What I've noticed about some of my friends who are just getting by - if they have extra cash, they don't think about saving it first
. They think about what extra fun they could have with it like getting a watch they had been wanting for a while - an Apple Watch. Or they get laid off and take the long vacation they always wanted to take but couldn't because they were working and had no time to. Money? Oh they got severance and would be getting unemployment, plus they could dip into savings if they had to. (That's what they (my friends) would say.) They always seem to come out of the other end fine somehow, which kind of amazes me every time.
It is a different mentality.

My friend recently sold his house...he built too big of a house and ended up house poor barely making ends meet with his modest income. This went on for almost 10 years, living cheque to cheque and never being able to take a vacation, etc. Yet, he still went out for lunch 3x a week dropping $20 each time, and was always buying things he really didn't need.

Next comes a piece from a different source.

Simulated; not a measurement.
{"formula": "BaGaSiH", "space_group": "P3m1", "property": "relaxed structure and formation energy", "method": {"name": "r²SCAN", "program": "dft", "known_error": "On compounds other than oxides and halides in our tests, it missed measured formation enthalpies by 0.06 eV per atom and volumes by 1.6% on average. Its competing phases and elements may have used any of our builds. Put on one zero, their energies agreed within 0.13 meV per atom in nine of ten, but about one magnetic run in fifty ended in another state."}, "notes": ["A learned potential took the relaxation's first steps, and DFT finished it. No distortion of lower symmetry was looked for, except any that an order of spins or orbitals brings, so the crystal may be unstable against one.", "The hull is built from a list of measured and predicted phases of these elements, in the same method. Most of those were relaxed by a learned potential and then loosely by DFT, which in a few left the potential's cell as it was.", "The formation energy leaves out zero-point energy, which matters with so much hydrogen.", "The formation energy is relative to bcc Ba, α-Ga, diamond Si and H₂ molecules.", "Our list of phases has no other structure of this formula, so none was compared."], "structure": {"cell": {"a": 4.272, "c": 5.256}, "sites": [["Ba", "1a", 0, 0, 0], ["Ga", "1b", "1/3", "2/3", 0.4581], ["Si", "1c", "2/3", "1/3", 0.5433], ["H", "1b", "1/3", "2/3", 0.1291]], "relaxed_in": "r²SCAN", "before_relaxation": {"source": "a calculated one from the Materials Project", "space_group": "P3m1", "cell": {"a": 4.277, "c": 5.285}, "sites": [["Ba", "1a", 0, 0, 0], ["Ga", "1b", "1/3", "2/3", 0.4582], ["Si", "1c", "2/3", "1/3", 0.5423], ["H", "1b", "1/3", "2/3", 0.1296]]}}, "values": {"formation_energy_eV_per_atom": -0.528, "energy_above_hull_meV_per_atom": 0, "cohesive_energy_eV_per_atom": 3.5, "band_gap_eV": 0.77, "gap_is_direct": false, "least_direct_gap_eV": 1.28, "density_g_per_cm3": 4.72, "volume_Å3_per_atom": 20.76, "magnetic_order": "none", "dimensions_of_bonding": 3, "is_polar": true, "nearest_neighbours_Å": {"Ga–H": 1.73, "Ga–Si": 2.51, "Ba–H": 2.56}, "neighbours": {"Ba": "3 H at 2.56 Å, 3 Si at 3.44 Å and 3 Ga at 3.45 Å [3 more Si at 3.77 Å]", "Ga": "1 H at 1.73 Å, 3 Si at 2.51 Å and 3 Ba at 3.45 Å", "Si": "3 Ga at 2.51 Å and 3 Ba at 3.44 Å [3 more Ba at 3.77 Å]", "H": "1 Ga at 1.73 Å and 3 Ba at 2.56 Å [HGaBa₃ tetrahedron, angles 105 to 113°]"}, "lowest_mixture_of_other_formulas": [{"formula": "BaGa2H2", "space_group": "P-3m1", "share_of_atoms": 0.625, "formation_energy_eV_per_atom": -0.555, "structure_is_from": "the Materials Project"}, {"formula": "BaSi2", "space_group": "Pnma", "share_of_atoms": 0.375, "formation_energy_eV_per_atom": -0.456, "structure_is_from": "the Materials Project"}], "energy_above_that_mixture_meV_per_atom": -10}, "measured": ["Measured: volume 21.11 Å³/atom (diffraction)."], "notes_on_the_results": {"notes": ["Through its 3 H, Ba shares corners with 6 Ba (Ba–H–Ba 113°). That count leaves out Ga and Si.", "The relaxed crystal is itself among the listed phases, one from the Materials Project, and the Materials Project or the COD lists a sample in its space group.", "No moments survive from a start with parallel spins.", "The band gap is indirect, from a point near k = (0.02, 0.01, 0.5) to M. The least direct gap lies at a point near k = (0.44, 0, 0.1). Here k is in the reciprocal axes of the conventional cell.", "At its size, the gap in r²SCAN is typically 20 to 40% too narrow, by our tests, and can be under half the real one."]}, "run_times": {"relaxation_and_ground_state": ["r²SCAN single point, 2 runs (4 atoms): 5 s (525 k-points) and 7 s (135 k-points, spin-polarised) on 4 vCPUs.", "r²SCAN relaxation (4 atoms, 135 k-points, 6 steps): 7 s on 4 vCPUs (Intel Xeon 6975P-C).", "r²SCAN single point with band energies, 3 runs (4 atoms, 288 k-points): from 7 s (bands at 36 k-points) to 9 s (bands at 41 k-points) on 4 vCPUs, summing to 24 s.", "Together these used 2.9 vCPU-minutes."]}}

Then, out of the blue a real estate agent knocked on his door saying she had a buyer for his house if he was looking to sell. He ended up selling for a very nice profit, paid off all his debt, and was left with about $150,000 in the bank. Rather than invest the money, so far he has spent about $10k on golf clubs, a new TV, new furniture, etc., and will soon be dropping $50k on a new vehicle to replace a perfectly good Toyota Rav with just 100,000 kms (62,000 miles) on it.

He moved to an apartment, but rather than get a decent unit for $900 - $1000, he's renting a 3 bedroom (he's single) unit for $1500 a month. He learned absolutely nothing from being broke for 10 years, and I expect that the $150,000 will all be gone in 2 years.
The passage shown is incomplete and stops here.